Dance Dance Revolution: For the special "emo" edition of the popular rhythm-stepping game, Yellowcard, Dashboard Confessional and Taking Back Sunday deliver painful stories about being lonely and full of feelings. Unfortunately, players plug in their dance pad, listen to the songs, stand there and do nothing but cry, thus losing the game every time.
Sam Machkovech
Feed Your Head
In a time when rapacious corporate major labels and free downloaded music compete for the public's time and attention, only a fool would start a boutique country-blues label and expect to make money. But St. Louisan Jeff Konkel is most certainly no fool in fact, the 32-year-old is so aware of the current economics of the record business, he's named his new venture Broke & Hungry Records. (The Saint Louis University graduate isn't giving up his day job, though: He's still clocking in full-time as director of publications for the Special School District, even as he prepares for his label's first release later this month.)
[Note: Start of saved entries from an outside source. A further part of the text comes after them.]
Computed values

Ca4Au2Ge (R-3m), (0001) surface, 16.5 Å film by HSE => workfunction 2.64 eV
RuCoCu, (10-10) film, about 9 Å thick, with Pd for the outermost Cu by GGA-PBEsol => workfunction 4.80 eV
TaW<sub>2</sub>S<sub>4</sub>Se<sub>2</sub>, tantalum-site vanadium in a sheet, substitution level 1/5 by TM (remark: doubtful) => workfunction 5.36 eV
(100) SrRu<sub>2</sub>SiP surface (I4mm, tetragonal), d<sub>slab</sub> = 8.2 Å by HSE => workfunction 3.78 eV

Ga6P5As (Cm), neutral Ga vacancy (site 3 of 6), 36-atom cell; PBE+D3(BJ) (remark: doubtful: the moment doesn't fit the electron count, so bands are partly filled on this k-mesh); total spin moment ms of the cell: 0.530 μ_B; maximum local spin moment: 0.052 μ_B
Ge3Sn (R3m); PET-OMAD-S (machine-learned potential); formation energy from the elements: 0.0 eV atom⁻¹
Pb4SnTe5 (R-3m), (11-20) surface, 4.5 Å film; DFT-r2SCAN; average nearest-neighbor distance ⟨dNN⟩: 3.016 Å; distance between the top and bottom atomic planes of the slab: 2.401 Å; smallest interatomic separation: 2.943 Å
α-SeSn (Pnma), 2D form, 1-layer; r2SCAN+rVV10; E_vac − E_CBM: 3.3 eV; vs expt.: SeSn (orthorhombic (GeS-type, Pnma)): electron affinity 4.03 eV ((100) face, photoemission plus optical absorption)
Fe6Mn (C2/m), (100)-oriented surface, thickness t = 4.4 Å; DFT-PBEsol; computed band gap: 0.0 eV
α-ClCs, barium atom occupying a cesium lattice site (Ba_Cs), x_Ba = 25%; DFT-PBE (remark: doubtful: the moment doesn't fit the electron count, so bands are partly filled on this k-mesh); total spin moment ms of the cell: 0.594 μ_B; maximum local spin moment: 0.170 μ_B
baddeleyite-type O2Ti (P21/c), (100)-oriented surface, thickness t = 9.4 Å; DFT-PBEsol; average nearest-neighbor distance ⟨dNN⟩: 1.867 Å; distance between the top and bottom atomic planes of the slab: 8.700 Å; smallest interatomic separation: 1.775 Å
HgPbSeTe (P63mc), 2D form, 1-layer; PBEsol+D3(BJ) (remark: doubtful); E_vac − E_CBM: 5.3 eV
Al2PAs (Pmn21); HSE03; computed largest gap near EF: 1.863 eV; computed ε(lowest unoccupied) − ε(highest occupied): 1.863 eV
GeMoSi (I4mm), neutral germanium antisite on the molybdenum site (Ge_Mo), 27-atom supercell, referenced to the pure elements; DFT-r2SCAN (remark: doubtful: it includes the strain energy of another functional's geometry); formation enthalpy: 5.2 eV
NTi (I4/mmm), at a (001) biaxial strain of -4.5%; DFT (LDA); lattice parameter a: 2.821 Å; unit-cell parameter c: 4.252 Å
AlInP2 (P-4m2), at a (001) biaxial strain of -1%; DFT-PBEsol; lattice parameter a: 3.970 Å; unit-cell parameter c: 11.44 Å
MnP-type NiSi (Pnma), (100) surface, 7.6 Å film; DFT-PBEsol; density of states N(E) averaged over approximately EF ± 0.2 eV: 0.568 states/eV per atom
PdTaNbS6 (Cm); PBE+D3(BJ); atomic volume: 19 Å³ per atom
AlVC2 (P63mc), (10-10) surface, 11.4 Å film; DFT-PBEsol (remark: doubtful); work function: 5.2 eV
InO3Sc (P3m1), (11-20)-oriented surface, thickness t = 8.4 Å; DFT-HSE06; E_vac − E_CBM: 3.3 eV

Calculations on Mg2HgZnS4 in I-42m (+0.75% shear strain between [100] and [001]) with GLLB-SC yield an electron effective mass m* of 0.24 m_e.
{"formula": "Pd3Zr5H", "sg": "P6_3/mcm, no. 193", "xc": "r²SCAN", "total magnetic moment per atom [Bohr magnetons per atom]": 0.00}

While not averse to profit, Konkel is motivated more by a fan's desire to spread the music he enjoys and a historian's inclination to document a distinctive regional style performed by musicians little-known outside their hometowns. Broke & Hungry Records specializes in the deep blues found in rural Mississippi juke joints a genre that gripped Konkel a decade ago as he followed the musical path from the blues/rock he heard as a teen back to its inspirations and progenitors. "Too many of these guys are passing away. I've had so many good experiences down there listening to live music," he says. "I felt that someone should document this music, and I got tired of waiting for someone else to do it."
Broke & Hungry's debut CD will be Back to Bentonia, a solo effort by singer-guitarist Jimmy "Duck" Holmes, who performs in the style made famous by Skip James and Jack Owens. Digitally recorded at Holmes' own juke joint ("a cement-block shotgun shack," says Konkel) and at a studio in nearby Clarksdale, the record faithfully captures an idiosyncratic-yet-accomplished performer breathing continued life into a style that's been around for the better part of a century. With at least one more release set for 2006, and three projected for 2007, the label will sell its wares over the Internet and through select independent retailers in the U.S.A. and Europe.
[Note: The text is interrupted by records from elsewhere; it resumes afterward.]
DFT results

The band of the bend of GeH bonded to Ge and two Si (2 modes per cell) at the reacting site after the step SbH3(g) → SbH2* + H* (at the two atoms of one dimer (bare Ge and bare Ge)) on Si(001)-(2×1) surface terminated with hydrogen except at the reaction site (supercell cross-section 2.4 nm²) was studied in DFT (PBEsol) (remark: the product may have lower forms), where its mean harmonic wavenumber weighted by IR intensity equals 540 cm-1.

Within DFT (r2SCAN), an O atom (bonded to 2 In, 1 Ga and 1 Zn; 2.99 Å from the defect) at interstitial H (charge +1; as a hydroxyl; nearest metals Ga at 2.3 Å, Ga at 2.3 Å, Zn at 2.4 Å, Zn at 2.5 Å and In at 2.6 Å) in In-Ga-Zn oxide (amorphous, 2:2:1 metal atomic ratio) (remark: such values missed their lab check; a learned potential made the glass; includes a lasting rearrangement of the glass) is found to have a ¹⁷O quadrupole coupling C_Q (eQV_zz/h) of -2.01 MHz and a η$_Q$ of 0.67.

The reaction Hf(NMe2)4 → C8H23HfN4* + H* (by C-H scission; Hf(NMe2)4 = tetrakis(dimethylamido)hafnium) at a full inhibitor layer of C6H6 (bound by C6H6 → C6H5* + ½ H2; 2.7 per nm²) on bare (110) face of tungsten (surface cell area 1.48 nm², p = 10 Pa) was studied in transition-state theory on r2SCAN+rVV10 (remark: not checked against measurements; with estimated vibrations), where its Arrhenius activation energy of the reaction from the adsorbed state at 250 °C equals 1.44 eV, its base-10 logarithm of the Arrhenius A factor for reaction from the adsorbed precursor state in s⁻¹ at 250 °C equals 8.5, its log10 of the rate constant from the adsorbed state in s⁻¹ at 250 °C equals -5.4 and its log10 of the reaction probability per surface collision at 250 °C equals -16.3.

interstitial Cl in a stack of orthorhombic Hf0.5Zr0.5O2 between TiN(111) electrodes with 5.6 more O per nm² (1.5 Å from the terminating plane of the electrode at interface 1, density per area 6.3×10¹³ cm⁻²) was studied in DFT (PBEsol) (remark: one site in one model; the defect moves or rebonds away from this site), where its number of electrons transferred from the defect to the electrode (Bader) equals 0.42 and its Bader charge on Cl equals -0.79 e.

An ordered monolayer of the thiol C8H18S (R-SH → RS* + H*, R = octyl, H* on a surface anion) on bare GaN(10-10) surface (molecules packed at 2.43 per nm², 2 to a cell) was studied in BEEF-vdW on rev-vdW-DF2 geometries (remark: not checked against measurements), where its ΔE$_{rxn}$ per molecule (vs uncoated surface + gas, negative if favourable) equals -2.99 eV.

Within CCSD(T)//ωB97X-D3(BJ), the gas-phase dissociative electron attachment e⁻ + Ir(OMe)3 → Ir(OMe)2 + OCH3⁻ (remark: not checked against measurements; a ground state's spin is unsure) is found to have a thermochemical threshold E$_{th}$(0 K) of 1.26 eV.

Within optB86b-vdW on r2SCAN geometries, vacancy-assisted Al migration in orthorhombic NiSi (nickel monosilicide) (Pnma) (at a Si lattice site with a paired Si vacancy, cell axes ordered b < a < c) (remark: not checked against measurements) is found to have a solute–vacancy binding energy (positive = attractive) of -0.05 eV.

Within optB86b-vdW on r2SCAN geometries, Co interstitial migration in hexagonal AlCTi$_2$ (P6$_3$/mmc) (remark: not checked against measurements) is found to have a migration barrier within the (001) plane of 0.54 eV, an upper limit on the migration energy for diffusion in all three dimensions of 4.99 eV and a formation energy of the highest transition state for Co migration, referenced to bulk Co of 1.14 eV.

Within LAK ΔSCF on r2SCAN geometries, a Ga atom (neighbours O at 1.81, 1.82, 1.86 and 2.00 Å; nearest metal Ga at 3.14 Å; 2.42 Å from the defect) at interstitial H (charge +1; as a hydroxyl; nearest metals Ga at 2.4 Å, Zn at 2.8 Å, In at 2.8 Å, In at 3.4 Å and In at 3.5 Å) in In-Ga-Zn oxide (amorphous, 2:3:1 metal atomic ratio) (remark: not checked against measurements; a learned potential made the glass; without the cell's charged background, about 0.2 eV higher per unit of positive charge) is found to have a Ga 2p core-level shift (CLS) from the mean Ga binding energy in the pristine film of 0.48 eV.

The reaction Ru(tmm)(CO)3 → Ru(tmm)(CO)2* + CO* (Ru(tmm)(CO)3 = tricarbonyl(trimethylenemethane)ruthenium) at a full inhibitor layer of 3-hexyne (bound by hexyne → C6H9* + ½ H2; 3.2 per nm²) on bare Ru(0001) (1.57 nm² cell) was studied in rev-vdW-DF2//r2SCAN+rVV10 (remark: not checked against measurements), where its transition-state energy relative to the separated reactants equals 1.70 eV, its barrier height measured from the adsorbed state equals 2.04 eV, its inhibitor-induced shift in transition-state energy (inhibited minus uninhibited surface, each at its best site) equals 5.03 eV and its reaction energy to the adsorbed products, relative to the separated reactants equals -0.15 eV.

clean Si-Co-Si trilayer-terminated CoSi$_2$(111) with adsorbed HF (coverage 0.91 × 10¹⁴ cm⁻², molecular state) was studied in r2SCAN+rVV10 (remark: not checked against measurements), where its ΔE$_{ads}$ (negative means binding) equals -0.23 eV.

wurtzite GaN co-doped with Zn (8.33% of cation sites) and Nb (4.17% of cation sites) (cell and ions relaxed to zero stress, single Ga$_{42}$Zn$_4$Nb$_2$N$_{48}$ SQS cell) was studied in r2SCAN+rVV10 (remark: this method missed its lab check), where its ε∞ (E ⊥ c) equals 5.67 and its high-frequency dielectric constant parallel to the c axis equals 5.85.

Within transition-state theory on HSE06-D3(BJ)//r2SCAN+rVV10, the reaction O-[C4H12NSi]* + Mo(NMe2)4 → O-Mo(NMe2)3* + [C4H12NSi]NMe2 (Mo(NMe2)4 = tetrakis(dimethylamido)molybdenum) at a full inhibitor layer of bis(dimethylamino)dimethylsilane (bound by SiMe2(NMe2)2 + H* → SiC4H12N* + C2H7N; 1.8 per nm²) on OH-terminated amorphous Al$_2$O$_3$ (7.2 OH nm⁻²) (surface cell area 1.11 nm², p = 10 Pa) (remark: not checked against measurements; an unconfirmed saddle; its electronic state is in doubt; one patch of a glass that a learned potential made; the slab has a lower form; with estimated vibrations) is found to have a log10 of the rate constant from the adsorbed state in s⁻¹ at 250 °C of -18.0.

Within ωB97M-V//ωB97X-D3(BJ), the OH⁺ + GeF(OH)$_2$ + 2e⁻ fragmentation channel of gas-phase GeF(OH)$_3$ under electron impact (remark: not checked against measurements) is found to have a thermochemical threshold E$_{th}$(0 K) of 17.36 eV.

The Mg–N complex (MgHf–NO) in orthorhombic HfO$_2$ (hafnium dioxide) (Pca2$_1$) (most stable configuration of each charge state) was studied in DFT (r2SCAN) (remark: not checked against measurements), where its relaxation volume for q = +3, E$_F$ at the VBM equals 6.9 Å³, its relaxation volume of the defect with charge +3, electron chemical potential at the CBM equals 12.2 Å³, its dE_f/dε_∥ ((001) biaxial strain, tension positive, charge state +3, E$_F$ = E$_{VBM}$) equals -99 meV/% and its strain sensitivity of the charged-state formation energy at the VBM, q = +3, uniaxial tensile stress along [100], signed per unit tensile strain equals -54 meV/%.

Within r2SCAN+rVV10, a regular Hf-O bond near the interface of amorphous HfO2 on monolayer MoS2 (2.1 Å into the amorphous HfO2 from interface 1, total charge 0, reaction: Hf-O + H2 → Hf-H + H-O) (remark: one path at one site in one model; only H's modes are counted; not checked against measurements) is found to have a ZPE correction to the forward barrier (H) of -0.057 eV, a ΔE$_{ZPE}$‡ (forward, D) of -0.040 eV, a zero-point shift of the backward barrier, protium of -0.095 eV, a zero-point vibrational energy correction to the reverse activation barrier, deuterium isotope of -0.067 eV, a reaction-energy shift from zero-point motion for ¹H of 0.038 eV and a ZPE correction to the reaction energy (D) of 0.027 eV.

Within r2SCAN+rVV10, a-GeO$_2$ (remark: a learned potential made the glass) is found to have a density of 3.45 g cm⁻³.

Within PBE0-D3(BJ), the gas-phase reaction Si(NEtMe)(OMe)3 → SiH(OMe)3 + MeN=CHMe (remark: not checked against measurements) is found to have a single-step barrier height in enthalpy at 298 K of 295.2 kJ mol⁻¹ and a molar entropy of activation for one step at 298 K and 1 bar of -14 J/(mol K).

gaseous RuCl3(NH2) (name: amidotrichlororuthenium) was studied in CCSD(T)//ωB97X-D3(BJ) (remark: not checked against measurements; a ground state's spin is unsure), where its EA_ad equals 3.40 eV and its anion vertical electron detachment energy (VEDE) equals 4.05 eV.

Within r2SCAN ΔSCF on r2SCAN+rVV10 geometries, a C atom (in C12H34N4Zr; bonded to 2 H, N and C; one of 4 alike) of reacted Zr(NEtMe)4 (turned into C12H34N4Zr (with H2 from the slab, on O)) on SiO$_2$(101) (α-cristobalite, single SiOH: 4.9 nm⁻²) (θ = 0.61 nm⁻²) (remark: not checked against measurements; other products may be lower) is found to have a core-level C 1s binding-energy shift (relative to C bonded to 2 H, N and C in gaseous Zr(NEtMe)4) of 0.99 eV, an initial-state part of the C 1s shift (relative to C bonded to 2 H, N and C in gaseous Zr(NEtMe)4) of 1.54 eV and a final-state (screening) part of the C 1s shift (relative to C bonded to 2 H, N and C in gaseous Zr(NEtMe)4) of -0.55 eV.

Within r2SCAN+rVV10, Pb/h-BN free-standing monolayer with a pentagon-heptagon grain boundary, tilt angle 21.8°, homoelemental B-B bonds (one Pb atom) (remark: not checked against measurements; assumes that the spin changes freely) is found to have an E$_a$ for penetration of the sheet from above, from the landing site of 7.37 eV and a permeation barrier through the sheet from the lower side, relative to the adsorption site where the atom lands of 7.36 eV.

Within RPBE//rev-vdW-DF2, the decomposition CH$_3$CH(CH$_2$)CH$_3$* → CH$_3$C(CH$_2$)CH$_3$* + H* over Al-terminated γ-TiAl(110) is found to have an E$_{TS}$ − E$_{IS}$, with the adsorbed reactant as initial state of 1.19 eV.

Within LAK on r2SCAN geometries, a Zn atom (neighbours O at 1.94, 1.95 and 2.02 Å; H at 1.66 Å; nearest metal Zn at 2.93 Å; 1.66 Å from the defect) at an O vacancy holding two H (charge 0; as two H on metals; the missing O was bonded to 3 In and 1 Zn; nearest metals In at 2.1 Å, In at 2.3 Å, Zn at 2.3 Å, In at 2.4 Å and Zn at 2.9 Å) in a-InGaZnO$_4$ (remark: such values missed their lab check; a learned potential made the glass; includes a lasting rearrangement of the glass) is found to have a ⁶⁷Zn quadrupolar coupling constant C_Q of -16.1 MHz and a η$_Q$ of 0.81.

An O atom (neighbours Zn at 2.02 Å (which has 4 O), In at 2.09 Å (6 O), Zn at 2.09 Å (5 O), In at 2.16 Å (5 O); 2.66 Å from the defect) at interstitial H (charge 0; as H on metal; nearest metals Zn at 1.7 Å, In at 2.1 Å, Zn at 3.0 Å, Zn at 3.3 Å and In at 3.4 Å) in amorphous oxide of In and Zn in the atomic ratio 2:1 was studied in HSE06 on r2SCAN geometries (remark: a learned potential made the glass; the structure isn't a minimum in HSE06; this form is never the stable one in HSE06), where its s contribution to the local spin moment in the PAW sphere equals 0.002 electrons and its p component of the local spin magnetization in the PAW sphere equals 0.070 electrons.

Within CCSD(T)//ωB97X-D3(BJ), dissociative electron attachment to gas-phase MoF$_4$Cl yielding Cl⁻ and MoF$_4$ (remark: not checked against measurements; some of this molecule's thresholds have a large triples correction) is found to have a thermochemical threshold E$_{th}$(0 K) of -0.88 eV.

The reaction HF(g) → HF(surface, split or whole) on hydroxylated β-Ga2O3(010), with 5.8 terminal OH and 5.8 bridging OH per nm², after adsorbing 0.7 HF per nm² (1.37 nm² cell) was studied in rev-vdW-DF2//r2SCAN+rVV10 (remark: not checked against measurements), where its mean reaction energy between zero coverage and this coverage equals -1.28 eV.

the gas-phase dissociative ionization e⁻ + SiMe2(OMe)2 → SiMe(OMe)2⁺ + CH3 + 2 e⁻ was studied in PBE0-D3(BJ)//ωB97X-D3(BJ) (remark: not checked against measurements), where its thermochemical threshold E$_{th}$(0 K) equals 9.92 eV.

Within DFT (r2SCAN), a Ga atom (bonded to 5 O; 3.88 Å from the defect) at an O vacancy holding two H (charge +2; as one H on metal and a hydroxyl; the missing O was bonded to 1 In, 1 Ga and 2 Zn; nearest metals In at 1.8 Å, Zn at 2.0 Å, Zn at 2.2 Å, Ga at 2.4 Å and Zn at 3.6 Å) in In-Ga-Zn oxide (amorphous, 2:1:1 metal atomic ratio) (remark: not checked against measurements; a learned potential made the glass; without the cell's charged background, about 0.2 eV higher per unit of positive charge; with the core hole its sign may differ) is found to have a Ga 1s binding energy shift in the initial-state approximation, relative to the Ga mean in the pristine film of 0.06 eV and a Ga 1s binding energy shift in the initial-state approximation, relative to the same atom without the defect of 0.15 eV.

Within rev-vdW-DF2//r2SCAN+rVV10, the reaction Hf(CH3)3* + F* + Al(CH3)3(g) → Hf(CH3)4* + AlF(CH3)2(g) at a top Hf atom (originally bonded to 6 F) on amorphous HfOF2 (1.39 nm² cell) (remark: not checked against measurements; one site of one small amorphous model) is found to have a reaction energy of the ligand's uptake of 0.48 eV.

Within DFT (r2SCAN), amorphous In-Hf-Zn oxide (In:Hf:Zn = 3:1:2) (remark: a learned potential made the glass; not checked against measurements) is found to have a fraction of 5-fold coordinated Hf atoms of 2 %, a fraction of 6-fold coordinated Hf atoms of 68 % and a fraction of 7-fold coordinated Hf atoms of 30 %.

Within ωB97M-V//ωB97X-D3(BJ), gaseous MoF5(NH2) (name: amidopentafluoromolybdenum) is found to have a N 2p contribution to the orbital from which the electron is removed in vertical ionisation of 71 %, a F 2p contribution to the orbital from which the electron is removed in vertical ionisation of 16 %, a Mo 4d contribution to the orbital from which the electron is removed in vertical ionisation of 12 % and a r.m.s. radius of the orbital that loses an electron on vertical ionisation of 1.4 Å.

the gas-phase dissociation Co(CO)(NO)(SMe2) → Co(CO)(SMe2) + NO was studied in ωB97M-V//ωB97X-D3(BJ) (remark: not checked against measurements; spin-contaminated), where its BDE(0 K) equals 1.70 eV.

"I want to help create an environment where these guys can find some success, make a name for themselves, and hopefully, we can experience some of that success together," Konkel says. "More than anything, as someone who's been a rabid music fan for many years but has very little musical ability himself it's a way to feel like I'm part of the process."
Visit Broke & Hungry Records' Web site at www.brokeandhungryrecords.com
Dean C. Minderman
Yo! RFT Raps
You know the St. Charles County-based production team Basement Beats from their work with Nelly and his St. Lunatics; their fingerprints are on everything from Country Grammar to "Shake Ya Tailfeather." What you might not know is that Jay-E left the group last February. (For more on Jay-E, read "The St. Lunatics Fringe" in the March 19, 2003, issue of the RFT.) With City Spud behind bars, that leaves only Koko and Wally among the group's founding members.
"[Jay-E] felt like his career should have been further than it was," reports Wally (real name: Waiel Yaghnam). "He wanted to keep [Basement Beats] a beat-making company, but we wanted to get behind artists, and brand it through those artists." (Jay-E could not be reached for comment.)
Their debut talent is 23-year-old rapper Gena, the man responsible for "Dope Boy Fresh" a song featuring Chingy and Kyjaun that's earning spins on The Beat (100.3 FM) and Hot 104.1 FM.